I remember now.  I’m the parent.

I pull him into bed beside me. I kiss his head, rub his stomach, remembering the gestures of care as you would remember a lost forest path, one step leading to the next.

“It’ll be ok, Noah…it’ll pass.”

“But it hurts so much.”

“I know, I know.”

When the pain is intense you feel as if it’ll never go away. You’re consumed.

But I’ve been here before. The pain always passes. Nothing is forever.

“It’s a burn or a cramp, Noah?”.

“Both.” He crumples, clutching his belly button.

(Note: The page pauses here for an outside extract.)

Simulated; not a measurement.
{"formula": "BaSb2S4", "space_group": "Cc", "property": "spin–orbit splittings at the band edges", "method": {"name": "r²SCAN with spin–orbit coupling", "program": "dft", "known_error": "In our tests on 11 semiconductors with no atom heavier than tellurium, r²SCAN's split-off energies were typically 5% under the measured ones (in Carrier and Wei, arXiv:cond-mat/0403409), while its gaps are usually too narrow, and its spin splittings have had only one test against measurement (Sakano et al., arXiv:1205.3005)."}, "notes": ["The bands, and so the gap, were made self-consistent with spin–orbit coupling, with no atom moved.", "Coordinates of k are in the reciprocal axes of the conventional cell.", "The remaining notes are on the crystal's structure and ground state.", "The gap in r²SCAN+rVV10 is typically 20 to 30% too narrow, by our tests."], "values": {"r²SCAN_gap_without_the_coupling_eV": 2.02, "r²SCAN_gap_with_the_coupling_eV": 1.94, "valence_top_at": "zone-boundary point k = (0.5, 0.5, −0.5)", "conduction_bottom_at": "near k = (0.25, 0.38, −0.31)", "valence_spin_splitting_meV": 0, "valence_spin_splitting_coefficient_α_eV_Å": 0.06, "conduction_spin_splitting_meV": 61}, "structure": {"cell": {"a": 9.007, "b": 12.47, "c": 8.153, "beta": 122.48}, "sites": [["Ba", "4a", 0, 0.1253, 0], ["Sb", "4a", 0.0204, 0.4934, 0.2437], ["Sb", "4a", 0.3391, 0.2467, 0.8575], ["S", "4a", 0.1185, 0.2621, 0.3787], ["S", "4a", 0.2601, 0.0521, 0.7806], ["S", "4a", 0.2643, 0.4701, 0.0748], ["S", "4a", 0.4181, 0.1923, 0.1965]], "relaxed_in": "r²SCAN+rVV10", "starting_structure": "a calculated one from the Alexandria database"}, "ground_state": {"method": "r²SCAN+rVV10", "program": "dft", "energy_above_hull_meV_per_atom": 88, "magnetic_order": "none"}, "notes_on_the_results": {"notes": ["Without the coupling, neither edge is a threefold level that lies clear of the other bands, so no split-off energy is given.", "Spins at the valence edge: the band's two branches lie within 1 meV of each other. Near the zone-boundary point k = (0.5, 0.5, −0.5) they part by 2αk, with a linear coefficient α of 0.06 eV Å roughly along [1 −1 3], under 0.05 roughly along [2 −1 0], and next to nothing at right angles to both. The spins mix Rashba's pattern with Dresselhaus's. Their component along any one axis makes up at most 82% of their squared length, with each direction of k weighted by its splitting squared. Rashba's pattern makes up 75% of the spins' squared length, with the same weights.", "Spins at the conduction edge: the band's two branches lie 61 meV apart. The edge lies 0.195 Å⁻¹ from the zone-boundary point k = (0.5, 0.5, −0.5), where time reversal makes them meet, and 132 meV lower than the band there. That is more than the splitting, so the edge has been moved by something else, and no linear coefficient describes it. Close to that point the band's branches part by 2αk, with α of 0.42 eV Å roughly along [3 0 −1], 0.23 along [0 1 0], and next to nothing at right angles to both, which doesn't count as the edge's.", "The remaining notes are on the crystal's structure and ground state.", "The crystal lies 88 meV per atom above another structure of this formula, a measured one (COD 1536099) in space group P2_1/c."]}, "run_times": {"this_property": ["r²SCAN single point, 2 runs (14 atoms): 11 s (3×3×3 k-mesh) and 26 s (96 k-points) on 4 vCPUs (AMD EPYC).", "r²SCAN single point with band energies, 3 runs (14 atoms, 3×3×3 k-mesh): from 11 s (bands at 45 k-points) to 21 s (bands at 81 k-points) on 16 vCPUs (AMD EPYC), summing to 48 s.", "r²SCAN single point with band energies (14 atoms, 3×3×3 k-mesh, bands at 15 k-points): 19 s on 4 vCPUs (AMD EPYC).", "r²SCAN+SOC single point with band energies (14 atoms, 3×3×3 k-mesh, with a search for the band edges over many further k-points): 53 s on 16 vCPUs (AMD EPYC).", "Together these used 31 vCPU-minutes."]}}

“I hate this so much. I want to just rip it out”

Yes. If I could just rip out my heart, whitewash my memory.

“It’ll pass Noah. Drink some water.”

I rub his belly counterclockwise. I remember its better counterclockwise. Not sure why.

“It’s like fire in my belly, dad. And now its here.” He slaps his chest and then his throat.

“It’s acid, Noah. Drink water, it’ll wash it down.”

Vitriol, my boy, vitriol. Like an Agatha Christie mystery where the victim and the culprit are the same person.

Me.

A funeral, a mourning and a father who no longer sleeps for fear of waking in a dream.

Sorry, Noah.

“If only I was a dragon, dad. I could at least go whoooosshhh and burn something. Owwww, it hurts.”

He dives deeper into my arms. He’s relaxing. The pain must be easing.

“Would be fun to write the story of a little dragon who had fire in the belly because he couldn’t breathe it out.”

Noah’s hand leaves his stomach and reaches for my fingers.

“Yeah and he could have like these really small little wings. Real cute like.”

“Yeah…. it’s passing?”

“A little.”

He wants to hang on to the moment.

Mourning is like that.

He eventually falls asleep. I don’t.

I wonder if Irish Hurling is still on the tv.